Total revenue for first half year was £5.6 bn up 9 pct on last year's recession:
"As anticipated, occupancy drove RevPAR increases, with business travellers returning in greater numbers." said Andrew Cosslett, Chief Executive of the Group, "Rates are now stabilising across the world, with most markets seeing rate growth towards the end of the first half."
The group now hopes with over 132 hotels in China, and 148 in the pipeline, the 'emerging market' can be a key driver of business. Turnover there - boosted by the Shanghai Expo - doubled to $35 million.
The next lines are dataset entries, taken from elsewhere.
Calculated properties

- the reaction CH3NHCH2* → CH3NHCH* + H* on Ru(10-11): r²SCAN+rVV10//rev-vdW-DF2 (remark: not checked against measurements) surface reaction energy ΔE, each adsorbate in its own cell -0.38 eV
- reaction Al(acac)(CH3)* → Al(acac)* + CH3* on Mo(321), acac: acetylacetonate: RPBE//rev-vdW-DF2 (remark: this method puts whole depositions too far uphill) surface reaction energy ΔE, each adsorbate in its own cell -0.68 eV
- surface reaction CH3C(CH2)(CH3)NH2_ads → CH3C(CH)(CH3)NH2_ads + H_ads on single-crystal Ni(111): rev-vdW-DF2 (remark: not checked against measurements) surface reaction energy ΔE, each adsorbate in its own cell -0.29 eV
- H-covered Ge(110), reaction SnH4(g) + H* → SnH3* + H2(g) (exchange with a surface group; the two bonds swap partners) at a surface Ge atom, 1.36 nm² cell: rev-vdW-DF2//r²SCAN+rVV10 (remark: not checked against measurements; other bonds change too; the product isn't quite the equation's) ΔE_rxn from the separated reactants to the separated products 0.12 eV, reaction energy ΔE, separated reactants → adsorbed products (before desorption) 0.08 eV, E_des (product) 0.04 eV
- surface reaction C2H5(ads) + O(ads) → CH3CH(ads) + OH(ads) on Ir(111): RPBE//rev-vdW-DF2 (remark: not checked against measurements) surface reaction energy ΔE, each adsorbate in its own cell 0.19 eV
- reaction Al(CH3)(Cp)* → Al(CH3)* + (Cp)* on Al-terminated Al3Ti(110): rev-vdW-DF2 (remark: this method puts whole depositions too far uphill) surface reaction energy ΔE, each adsorbate in its own cell -0.05 eV
- clean W(110) surface, reaction [C5H4N]* + Hf(MeCp)2Me(OMe) → Me* + [C5H4N]Hf(MeCp)2(OMe)* (Hf(MeCp)2Me(OMe) = methoxo(methyl)bis(methylcyclopentadienyl)hafnium) at a full inhibitor layer of pyridine (bound by pyridine → C5H4N* + ½ H2; 4.7 per nm²), less one molecule per cell,, surface cell area 1.48 nm²: r²SCAN+rVV10 (remark: not checked against measurements) reaction energy before product desorption, relative to the separated reactants -0.61 eV
- MoO(NH3)* → MoO(NH2)* + H* on the Mo/N-terminated β-Mo2N(001) surface: r²SCAN+rVV10//rev-vdW-DF2 (remark: this method puts whole depositions too far uphill) surface reaction energy ΔE, each adsorbate in its own cell -1.32 eV
- elementary step CCHCHCCHC* → CHCCHCHC* + C* over Rh(111) in the presence of 3.0 preadsorbed I* per nm², supercell area of 1.01 nm²: rev-vdW-DF2 (remark: not checked against measurements) surface reaction energy ΔE, each adsorbate in its own cell 0.00 eV
- elementary step Ti(NH2)Cl2* → Ti(NH2)Cl* + Cl* at the N/Ti-terminated (100) surface of TiN: r²SCAN+rVV10//rev-vdW-DF2 (remark: this method puts whole depositions too far uphill) surface reaction energy ΔE, each adsorbate in its own cell 0.55 eV
- dissociation of adsorbed Ta(CH2)(CH3)2Cl2 into adsorbed Ta(CH3)2Cl2 and CH2 on the Si-terminated TaSi2(10-12) surface: rev-vdW-DF2 (remark: this method puts whole depositions too far uphill; the surface itself rearranges) surface reaction energy ΔE, each adsorbate in its own cell -0.14 eV
- CH3CH2CH3(ads) → CH3CH2CH2(ads) + H(ads) on Si-terminated NiSi2(111): rev-vdW-DF2 (remark: not checked against measurements) surface reaction energy ΔE, each adsorbate in its own cell -0.38 eV
- the reaction OH* → H* + O* on Si-terminated tetragonal MoSi2(112) precovered with 7.3 O per nm², 1.24 nm² cell: rev-vdW-DF2 (remark: not checked against measurements; the surface itself rearranges; the layer rearranges into a lower form than its reference; the layer has a lower arrangement that the search missed; may include a further rebuilding of the surface) surface reaction energy ΔE, each adsorbate in its own cell -1.13 eV
- Si(100)-2×1 with the dangling bond of every dimer atom saturated by one H, etch step (*Si)2(*SiH)SiF + HF(g) + H2O(g) → (*Si)2SiF2 + *SiH2 + H2O(g) (HF breaking the Si-Si dimer bond, with H2O as the proton's relay; doped with As; As in place of a subsurface Si, two bonds from the site), cell area 1.18 nm²: RPBE//r²SCAN+rVV10 (remark: not checked against measurements; a state is metallic, and so sensitive to the k-mesh; for very heavy doping, and the dopant's effect is uncertain by about 0.1 eV) ΔE (separated reactants → separated products) -0.86 eV, energy of the adsorbed products relative to the separated reactants -0.81 eV, energy required to desorb the volatile reaction product -0.04 eV
- elementary step CH2N* → CH2* + N* at the Ni/Si-terminated (111) surface of NiSi: optB88-vdW//rev-vdW-DF2 (remark: not checked against measurements) surface reaction energy ΔE, each adsorbate in its own cell -0.13 eV
- amorphous silicon nitride with 20 at.% incorporated H (SiN:H, simulated as Si44N62H26), reaction Si-H + H2S → Si-SH + H2 of one molecule with one Si-H bond, one site selected for low TS energy, d(Si–H) = 1.47 Å, attacked Si with 1 H and 3 N neighbors, leaving H with 1 Si: r²SCAN on r²SCAN+rVV10 geometries (remark: the same calculation in r2SCAN+rVV10 missed its lab check on reaction energies; the glass is a bond-switching model) reaction energy ΔE (from the isolated molecule and bare glass, byproduct released as gas, negative if favorable) 0.35 eV
- reaction HCl* → Cl* + H* on Al/Sc-terminated Al3Sc(111) precovered with 8.6 Cl per nm², supercell area of 1.16 nm²: rev-vdW-DF2 (remark: not checked against measurements) surface reaction energy ΔE, each adsorbate in its own cell -1.38 eV
- hydrogenated amorphous SiCN with 39 atomic percent hydrogen (simulated as Si36N22C28H54), reaction Si-N + NH3 → Si-NH2 + H-N of one molecule with one Si-N bond, one representative 1.77 Å bond, attacked Si coordinated by 1 N and 3 C, leaving N by 3 Si at 113° and 119° to that bond: PBE0-D3(BJ) on r²SCAN+rVV10 geometries (remark: the same calculation in r2SCAN+rVV10 missed its lab check on reaction energies; the glass is a bond-switching model) ΔE_rxn (vs. free molecule + empty glass, negative = favourable) 1.20 eV
- reaction Rh(acac)(CO)* → Rh(acac)* + CO* on Si-terminated MnP-type RhSi(011) (axes b < a < c), acac: acetylacetonate: rev-vdW-DF2 (remark: this method puts whole depositions too far uphill) surface reaction energy ΔE, each adsorbate in its own cell -0.02 eV
- C2H4* dissociation into CH2CH* and H* on the Si-terminated C49-TiSi2(021) surface (a < c < b): rev-vdW-DF2 (remark: not checked against measurements) surface reaction energy ΔE, each adsorbate in its own cell -0.06 eV
- the reaction AlH2Cl* → AlH2* + Cl* on Al-terminated Al3Ta(110): r²SCAN+rVV10//rev-vdW-DF2 (remark: this method puts whole depositions too far uphill) surface reaction energy ΔE, each adsorbate in its own cell 0.66 eV
- amorphous SiO2 after drying, with exposed, strained Si and a free OH coverage of 1.4 per nm², reaction BuSH → SBu* + H* (by S-H scission, opening one of the surface's Si-O bonds; BuSH = butanethiol), surface cell area 1.45 nm²: ωB97M-V//r²SCAN+rVV10 (remark: not checked against measurements; one patch of a glass that a learned potential made; the slab has a lower form) reaction energy before product desorption, relative to the separated reactants -1.98 eV
- a-Si2N2O with NH2, OH and NH surface densities of 1.7, 3.4 and 3.4 nm⁻², reaction aniline → NHPh* + H* (by N-H scission, opening one of the surface's Si-N bonds), surface cell area 1.18 nm²: HSE06-D3(BJ)//r²SCAN+rVV10 (remark: not checked against measurements; its edge-sharing tetrahedra may be unusually reactive; one patch of a glass that a learned potential made; the slab has a lower form) reaction energy before product desorption, relative to the separated reactants -0.84 eV
- amorphous Al2O3 with 7.2 OH per 100 Å² of surface, reaction O-H* + AlMe2(OiPr) → O-AlMe2* + iPrOH (AlMe2(OiPr) = isopropoxodimethylaluminium) at a full inhibitor layer of aniline (bound by aniline + OH* → C6H6N* + H2O; 4.5 per nm²), less one molecule per cell,, surface cell area 1.11 nm²: rev-vdW-DF2//r²SCAN+rVV10 (remark: not checked against measurements; one patch of a glass that a learned potential made; the slab has a lower form) reaction energy before product desorption, relative to the separated reactants -0.61 eV, ΔE_rxn (separated reactants → separated products) 0.31 eV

Since the recession, the Yuan has gained 30 pct against other currencies and the fastest growing economy has begun to look for ways to spend, and Cosslett hopes the company will benefit from their newfound richness.
"The quality of these new hotels is exceptionally high, particularly in China where both our pipeline and system of open hotels are skewed towards more upscale developments." said Cosslett.
"These efforts put us in great shape to increase share in what is now a rising market." he added.
Intercontinental Buckhead, meanwhile, was sold - the American, Atlanta Hotel parted with for $105 million to 'reduce capital intensity' whilst interim dividend was up 5% to 12.8¢ equivalent to 8.0p at the closing exchange rate on 6 August 2010.
"The medium to long earnings power of IHG remains compelling," said London-based Nomura analyst Simon Larkin who has a "buy" rating on the company and 4 percent increase in revpar estimated vs. 3.9pct actual.
Bank of America/Merrill Lynch however have a 'underperform' on the shares after:
"H1 results show a mainly occupancy led recovery is gaining momentum."
"We leave our forecasts unchanged as we are nervous about macro economic conditions, now forecast fewer rooms on average and expect staff costs to rise as recovery continues." said analyst Ian Rennardson.